A new loan for Bridge Information Systems shows how lead lenders are turning syndication on its head to cater to institutional investors.

The $800 million deal, led by Goldman, Sachs & Co., hit the market in late May. The investment bank first solicited institutional investors, then structured and priced the loan to fit their demands, rather than holding a meeting with bankers first.

This is not the first deal where banks were initially shunned, but the shift did surprise some bankers who participated. One said the deal's unusual execution shows how institutional investors are shaping a market that was once the province of banks.

"That's the significant part of this," the banker said. Goldman "lined up three institutional investors, structured the loan, and then went the traditional route."

Goldman, which acted as arranger and syndication agent on the loan, could not be reached for comment.

Part of the incentive for Goldman to sample the institutional investor market on the deal was the loan's high risk. Institutional investors-who now account for nearly 40% of the syndicated loan market-invest primarily in leveraged, or high-yield, loans.

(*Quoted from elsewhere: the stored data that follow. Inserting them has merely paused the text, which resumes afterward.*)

the diopside-type CaMgGe2O6 (001) surface (outermost layer 2 O, subsurface O) was studied in r²SCAN, where its E_surf equals 1.24 J/m^2. When FeSi2 (β, Cmce) is measured, the ionisation energy is 4.71 eV (n-type film, epitaxial on Si(111), photoelectron threshold). the orthorhombic iron disilicide (110) surface (outermost layer Si, subsurface Si and Si, from the bulk band edges) was studied in HSE, where its ionization potential (IP) equals 5.10 eV. Within HSE, boron-site beryllium in RbNa2BO3 [Pmmn] (remark: further charges may be stable) is found to have a (1-/0) thermodynamic transition level above the valence band edge of 1.34 eV and a (1-/0) thermodynamic transition level below the conduction band edge of 3.51 eV. Within r2SCAN with HSE06 band edges, interstitial H in Cu2HgSiTeS3 [Cm] is found to have a (1-/1+) thermodynamic transition level above the valence band edge of 0.81 eV and a (1-/1+) thermodynamic transition level below the conduction band edge of 0.40 eV. The (111) surface of Th3Tl5 [Cmcm] (ending in Tl over Tl and Th) was studied in r²SCAN, where its shift of the outer Tl atoms toward the vacuum, relative to the slab midplane equals 0.04 angstrom. Within r²SCAN, the ordered Sr0.5Ca0.5O2 (10-2) surface [C2] (outermost layer O, subsurface O and SrCa) is found to have an E_surf of 1.36 J/m^2. Within r2SCAN with HSE06 band edges, an yttrium interstitial in zircon-type yttrium orthophosphate is found to have a zero-phonon line (ZPL) for electron capture at q = +2 of 3.96 eV, a dFC (electron capture, initial charge state +2) of 2.18 eV, a mean phonon energy ħω for electron capture at q = +2 of 31 meV, a classical barrier for nonradiative electron capture in the +2 charge state of 0.36 eV, an Eem (radiative e⁻ capture, initial charge +2) of 1.78 eV and a luminescence band width at 300 K for capture of an electron by the defect with charge +2 of 0.83 eV. Within r²SCAN, the ZnH2Se2O8 (010) surface [P2_1/c] (outermost layer O (out of 3 O), subsurface Se, 2 O (out of 3 O), O and ZnH, from the bulk band edges) is found to have an ionization potential (IP) of 10.00 eV. Antisite aluminum on the gallium sublattice in SrGaAlS4 [P4/nbm] was studied in r2SCAN with HSE06 band edges, where its (0/1+) thermodynamic transition level above the valence band edge equals 0.08 eV and its (0/1+) thermodynamic transition level below the conduction band edge equals 3.67 eV. A sulfur-site vacancy in BaCu3InS4 [Ama2] (site multiplicity 4, Wyckoff letter b, coordinates 0.25, 0.41, 0.73) was studied in HSE (remark: further charges may be stable), where its (0/1+) thermodynamic transition level above the valence band edge equals 0.06 eV and its (0/1+) thermodynamic transition level below the conduction band edge equals 1.96 eV. Hydrogen at an interstitial site in Sr2GaSiP [P2_1/m] was studied in HSE (remark: further charges may be stable), where its (1-/1+) thermodynamic transition level above the valence band edge equals 0.36 eV and its (1-/1+) thermodynamic transition level below the conduction band edge equals 0.08 eV. Within r2SCAN with HSE06 band edges, O on F's site in BaCa2(CO3)2F2 [Cmcm] (remark: further charges may be stable) is found to have a (1-/0) thermodynamic transition level above the valence band edge of 2.36 eV and a (1-/0) thermodynamic transition level below the conduction band edge of 4.42 eV. the TaNb5 (001) surface [Cmmm] (outermost layer 3 Nb, subsurface TaNb2 and, on the other side, outermost layer TaNb2, subsurface 3 Nb) was studied in r²SCAN, where its average surface energy of the two slab faces equals 2.28 J/m^2 and its mean surface stress (fxx + fyy)/2 (tension positive) equals 2.7 N/m. Zr migration by the interstitial mechanism in Ga2O3 [C2/m] (β-phase, charge +4) was studied in HSE (remark: In r2SCAN a form with the displaced host atom further from the guest, or the host further rearranged, lies up to 0.2 eV below the lowest compact form), where its migration barrier along [0 1 0] equals 1.42 eV. A barium-site vacancy in barium tetratitanate (BaTi4O9) [Pmmn] was studied in r2SCAN with HSE06 band edges, where its (3+/4+) thermodynamic transition level above the valence band edge equals 0.11 eV, its (3+/4+) thermodynamic transition level below the conduction band edge equals 4.32 eV, its (2+/3+) thermodynamic transition level above the valence band edge equals 0.79 eV, its (2+/3+) thermodynamic transition level below the conduction band edge equals 3.64 eV, its (1+/2+) thermodynamic transition level above the valence band edge equals 1.16 eV and its (1+/2+) thermodynamic transition level below the conduction band edge equals 3.27 eV. zirconium selenite (Zr(SeO3)2) [P-3m1] was studied in r2SCAN+rVV10, where its layer height h from lowest to highest nucleus equals 3.87 angstrom, its monolayer strain on release from the crystal equals -0.4 %, its basal spacing of the crystal equals 5.24 angstrom and its shortest interatomic distance between layers equals 3.33 angstrom.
Compound & Case & Theory & Remark & Result \\
\hline
tetragonal HfO$_2$ (P42/nmc) whose O sites are 1.56% vacant, uncompensated & epitaxially matched to polar-phase (001) at -2% in-plane biaxial strain, oriented to minimize its own energy, Hf$_{32}$O$_{63}$ cell & PBEsol & the same calculation in r2SCAN+rVV10 missed its lab check; functionals disagree widely & mean static relative permittivity at constant strain 80.3; out-of-plane static permittivity at constant strain, with the four-fold axis perpendicular to the film 17.8; minimum principal value of the static relative permittivity tensor at fixed strain 17.8; intermediate principal value of the clamped static dielectric tensor 88.5; highest principal component of the static clamped-strain permittivity 134.6 \\
polar orthorhombic (Pca21) ZrO2 with Er on 6.25% of the cation sites and compensating vacancies on 1.56% of the O sites & (111) film at -2% biaxial strain, one quasi-random Zr30Er2O63 cell & LDA & not checked against measurements & mean static relative permittivity at constant strain 24.4; κ along the surface normal of the film (static, fixed strain) 24.6; mean electronic dielectric constant 5.42; long-axis (a) static dielectric constant, strain-clamped 20.1; ε$_b$ at fixed strain (static) 24.9; low-frequency dielectric constant along [001], the polar axis, at constant strain 28.2 \\
Ti-doped t-ZrO$_2$ (P42/nmc, 6.25% Ti on cation sites) & -2% biaxial strain relative to the polar phase's (111) plane, lowest-energy orientation for this phase, one Zr$_{30}$Ti$_2$O$_{64}$ SQS cell & r2SCAN & the same calculation in r2SCAN+rVV10 missed its lab check; linear only in small fields & mean static relative permittivity at constant strain 44.0; zero-frequency out-of-plane permittivity, strain-clamped, with the fourfold axis roughly 55° from the film normal 53.2; minimum principal value of the static relative permittivity tensor at fixed strain 18.7; intermediate principal value of the clamped static dielectric tensor 46.1; highest principal component of the static clamped-strain permittivity 67.1 \\
Hf$_{0.5}$Zr$_{0.5}$O$_2$:Y,Ga (P21/c monoclinic), Y on 6.25% and Ga on 6.25% of cation sites, compensating vacancies on 3.12% of O sites & zero external stress, random alloy modelled by one Hf$_{14}$Zr$_{14}$Y$_2$Ga$_2$O$_{62}$ SQS & PBEsol & - & mean static relative permittivity at constant strain 19.6; minimum principal value of the static relative permittivity tensor at fixed strain 16.6; intermediate principal value of the clamped static dielectric tensor 21.0; highest principal component of the static clamped-strain permittivity 21.2 \\
a (001) superlattice of rock-salt SrO and BaO & 1 and 1 cation planes in turn, stress-free, space group P4mm, pseudocubic axes a ≤ b, single domain at 0 K and fixed strain & LDA & not checked against measurements; functionals disagree over twofold along one direction; functionals disagree on whether it's polar; the cell is polar, so this may be a frozen ferroelectric's response & mean static relative permittivity 32.8; out-of-plane static dielectric constant 19.8; total (electronic + ionic) dielectric constant along a 39.3; static ε$_r$ along b 39.3; static relative permittivity along the c axis 19.8 \\
tetragonal (P42/nmc) Hf0.5Zr0.5O2 with Gd on 12.5% of the cation sites and compensating vacancies on 3.12% of the O sites & clamped to the polar phase's (111) plane at -2% biaxial strain, in its own lowest orientation, one quasi-random Hf14Zr14Gd4O62 cell & LDA & the same calculation in r2SCAN+rVV10 missed its lab check; the tetragonal cell is distorted, and is tetragonal only on average; nearer to cubic than to tetragonal & mean static relative permittivity at constant strain 27.1; zero-frequency out-of-plane permittivity, strain-clamped, with the fourfold axis roughly 55° from the film normal 29.4; minimum principal value of the static relative permittivity tensor at fixed strain 24.8; intermediate principal value of the clamped static dielectric tensor 26.6; highest principal component of the static clamped-strain permittivity 30.0 \\
a (001) superlattice of rutile TiO2 and HfO2 & 5 and 1 cation planes in turn, stress-free, space group C2/m, the ideal rutile cell's axes a ≤ b, single domain at 0 K and fixed strain & r2SCAN+rVV10 with PBEsol's Born charges and ε∞ & this method missed its lab check; the rutile cell can't hold a distortion that may lower it; a very soft mode makes the permittivity uncertain normal to the layers; undoped rutile TiO2 comes out much too soft & mean static relative permittivity 420; out-of-plane static dielectric constant 500; total (electronic + ionic) dielectric constant along a 378; static ε$_r$ along b 378; static relative permittivity along the c axis 500 \\
rock-salt MgO with 4 Be for Mg in 16 formula units & one quasi-random cell, (111) film clamped to the lattice of NbN, space group P1, pseudocubic axes a ≤ b ≤ c, single domain at 0 K and fixed strain & PBEsol & the same calculation in r2SCAN+rVV10 missed its lab check; the rock-salt cell is probably only metastable; the rock-salt cell is far from its ideal form; for one orientation of the dopants; r2SCAN+rVV10 misses the rise in permittivity seen in real (Be,Mg)O films & mean static relative permittivity 12.9; out-of-plane static dielectric constant 13.8; total (electronic + ionic) dielectric constant along a 6.53; static ε$_r$ along b 7.92; static relative permittivity along the c axis 24.3 \\
TiO$_2$ in the rutile structure with Al on 2 of the Ti sites and 1 O site left vacant in 24 formula units & lowest arrangement found, stress-free, space group Amm2, the ideal rutile cell's axes a ≤ b, single domain at 0 K and fixed strain & LDA & the same calculation in r2SCAN+rVV10 missed its lab check; functionals disagree over twofold along one direction; functionals disagree on whether it's polar; the cell is polar, so this may be a frozen ferroelectric's response; undoped rutile TiO2 comes out much too soft & mean static relative permittivity 170; total (electronic + ionic) dielectric constant along a 110; static ε$_r$ along b 110; static relative permittivity along the c axis 290 \\
ZrO$_2$, tetragonal, S.G. P42/nmc, cation sites 6.25% Y and 6.25% Ta & zero external stress, random alloy modelled by one Zr$_{28}$Y$_2$Ta$_2$O$_{64}$ SQS & r2SCAN+rVV10 & this method missed its lab check & mean static relative permittivity at constant strain 47.1; minimum principal value of the static relative permittivity tensor at fixed strain 20.5; intermediate principal value of the clamped static dielectric tensor 54.6; highest principal component of the static clamped-strain permittivity 66.1 \\
perovskite cell of 8 BaTiO$_3$ units with 1 of its titanium atoms replaced by tin & stress-free R3m reference state, axes a$_{pc}$ ≤ b$_{pc}$ ≤ c$_{pc}$, monodomain at 0 K, fixed-strain boundary conditions & LDA & the same calculation in r2SCAN+rVV10 missed its lab check; the cell is polar, so this may be a frozen ferroelectric's response & mean static relative permittivity 61.0; total (electronic + ionic) dielectric constant along a 61.0; static ε$_r$ along b 61.0; static relative permittivity along the c axis 61.0 \\
Hf$_{0.5}$Zr$_{0.5}$O$_2$:Ga,Ta (12.5 and 12.5 cat%, respectively) in the monoclinic P21/c phase & zero external stress, random alloy modelled by one Hf$_{12}$Zr$_{12}$Ga$_4$Ta$_4$O$_{64}$ SQS & HSE06 & - & mean static relative permittivity at constant strain 19.5; minimum principal value of the static relative permittivity tensor at fixed strain 16.6; intermediate principal value of the clamped static dielectric tensor 20.0; highest principal component of the static clamped-strain permittivity 21.8 \\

Scott Page and Payson Swaffield, co-managers of the $2 billion Eaton Vance Prime Rate Fund since 1996, and participants in the Bridge deal, said managers have a noticeably greater impact in the way deals are shaped these days. "It's common sense that they (syndicators) would try to find out what we like or don't like," Mr. Page said.

The Bridge loan includes a $200 million revolving credit priced at 2.75% over the London interbank offered rate, a $100 million term loan at Libor plus 2.75% due in 2003, and a seven-year $500 million term loan priced at Libor plus 3%. All of those prices indicate that the loan is highly leveraged, according to Securities Data Co.

The loan is being used by New York-based Bridge to finance its $510 million buyout of Dow Jones Markets Inc., a financial news and data distribution network, from Dow Jones & Co.

Bank of Montreal is administration agent, and Bank of Nova Scotia is documentation agent.